The difference in your "every day" scenarios is recoverability. Your actual health put at risk means you die, unrecoverably.

Then there is always people not being able to spend. So they just die?

A poll on that policy would be instructive.



The every day scenarios can result in permanent effects. Not everyone going through a stop sign is in a protective cage.

Obviously the advanced directive solution is largely irrelevant in a 100% coverage/public system. The insurer then makes those decisions for you. But for as long as you have a system with uninsured, there’s value in having decisions made in advance as a “just in case”.


Real value is health care as human right. That we do not do it, and worse, can't even get a basic like water right is an embarrassment at the least, and rock solid cause for reform all day long.

In simpler times, a city able to provide clean water was a city of note. Worthy destination. This has been true for ages.

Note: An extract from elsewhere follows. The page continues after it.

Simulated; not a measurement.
{"formula": "SrTmCuSe3", "space_group": "Cmcm", "property": "refractive index and optical absorption", "method": {"name": "r²SCAN by independent particles, moved to HSE06's gap, without excitons, local fields, phonons or spin–orbit coupling", "program": "our DFT code", "known_error": "We have no test with 4f electrons held in the core, and in our tests on 54 other crystals with direct gaps over 1.2 eV, it missed the refractive index measured below the gap by 3% on average."}, "notes": ["The 4f electrons of Tm are held in the core, so every transition from or to them is missing, and the real crystal can absorb light below these onsets.", "The onsets share the error of HSE06's gap. In our tests on 80 compounds of Cu or Ag, HSE06 missed the measured gap by 0.35 eV on average, and was usually too narrow.", "Coordinates of k are in the reciprocal axes of the conventional cell.", "The remaining notes are on the crystal's structure and ground state.", "Tm is calculated as trivalent, with its 4f electrons held in the core, so their moment and levels are left out. Its PAW file is pslibrary's, regenerated with an added f projector that was set by agreement with VASP.", "Tm's empty 4f level may really lie below the conduction band, and narrow the gap.", "r²SCAN puts Cu's and Ag's filled d levels too high, so such a compound's gap is typically 0.6 to 1.1 eV too narrow, and can close."], "structure": {"cell": {"a": 4.055, "b": 13.528, "c": 10.473}, "sites": [["Sr", "4c", 0, 0.2486, 0.25], ["Tm", "4a", 0, 0, 0], ["Cu", "4c", 0, 0.5282, 0.25], ["Se", "4c", 0, 0.9228, 0.25], ["Se", "8f", 0, 0.363, 0.5644]], "relaxed_in": "r²SCAN", "starting_structure": "a calculated one from the Alexandria database"}, "values": {"refractive_index_at_long_wavelengths": 2.55, "electronic_permittivity": 6.49, "refractive_index_at_589_nm": 2.74, "refractive_index_at_589_nm_by_polarisation": {"along a": 2.77, "along b": 2.68, "along c": 2.76}, "birefringence_at_long_wavelengths": 0.071, "birefringence_at_589_nm": 0.089, "abbe_number": null, "onset_of_direct_absorption_at_1_per_μm_eV": 2.69, "onset_above_band_gap_eV": 0.76, "onset_of_direct_absorption_at_10_per_μm_eV": 3.68, "direct_absorption_at_589_nm_per_μm": 0, "efficiency_of_an_ideal_solar_cell_0.5_μm_thick_by_direct_absorption_percent": 8.6}, "ground_state": {"method": "r²SCAN", "program": "our DFT code", "energy_above_hull_meV_per_atom": 0, "magnetic_order_without_4f_moments": "none"}, "notes_on_the_results": {"notes": ["Every transition is moved up by 0.58 eV, which makes the least direct gap 2.16 eV, as in HSE06. The band gap in HSE06 is 1.93 eV, and without phonons nothing is absorbed between the two.", "The transition across r²SCAN's least direct gap, at the zone-boundary point k = (0, 1, 0), is forbidden or nearly so: its Kane energy 2|p|²/m is under 0.01 eV. The first transition at that point whose mean Kane energy is 1 eV or more lies 1.65 eV higher.", "Direct absorption that is under 1 per μm, but can still matter in a thick piece, begins at the least direct gap of 2.16 eV.", "Some polarisation reaches 1 per μm at 2.45 eV, and at 2.96 eV all of them do, a spread of 0.51 eV. By axis, it is first reached at 2.45 eV along a, 2.68 eV along b and 2.96 eV along c.", "Up to 9 eV, the mean ε₂, smoothed by 0.1 eV, has peaks of 12 at 4.2 eV and 8.7 at 7.4 eV.", "The mean index rises by 0.1782 from 656 to 486 nm, for an Abbe number of 9.8, which doesn't count, since the crystal absorbs at or near those wavelengths.", "Sunlight (AM1.5G) offers 16.3 mA/cm² above the band gap of 1.93 eV, of which a film 500 nm thick on a mirror, with no reflection at its front, absorbs 5.9 by direct transitions. With only the radiative loss of a perfect absorber with that gap, a film's efficiency would be 8.6%."]}, "run_times": {"this_property": ["Our DFT code, HSE06 single point with band energies (12 atoms, 81 k-points, bands at 3 k-points): 3.9 min on 16 vCPUs (Intel Xeon).", "Our DFT code, r²SCAN single point with independent-particle optics (12 atoms, 81 k-points, 162 bands, k·p interpolation between the k-points): 3.1 min on 4 vCPUs (Intel Xeon).", "Our DFT code, r²SCAN single point with independent-particle optics (12 atoms, 81 k-points, 1 k-point for the optics, 41 empty bands): 48 s on 4 vCPUs (Intel Xeon).", "Together these used 79 vCPU-minutes."]}}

Flint fucked for how long now?

Our national priorities are insane! Bat shit wrong and health care, food, water, housing are all right at the top of reform agendas for damn good reason.

We can do better, and we need to.

The uninsured are uninsured because they are unable to spend. Put whatever the fuck anyone wants on that paper and it does not matter one lick.

Might as well write, "yeah, let me die, k?"

Frankly, there is zero value in the idea, and a lot of harm potential in the norms being changed for the worse: "but they consented..."

Anyone who wants to make a directive can do so today. Expecting people to do it because our system is fucked makes zero sense.

It is long past time we get our priorities in order so conversations like this are laughable, not morbid.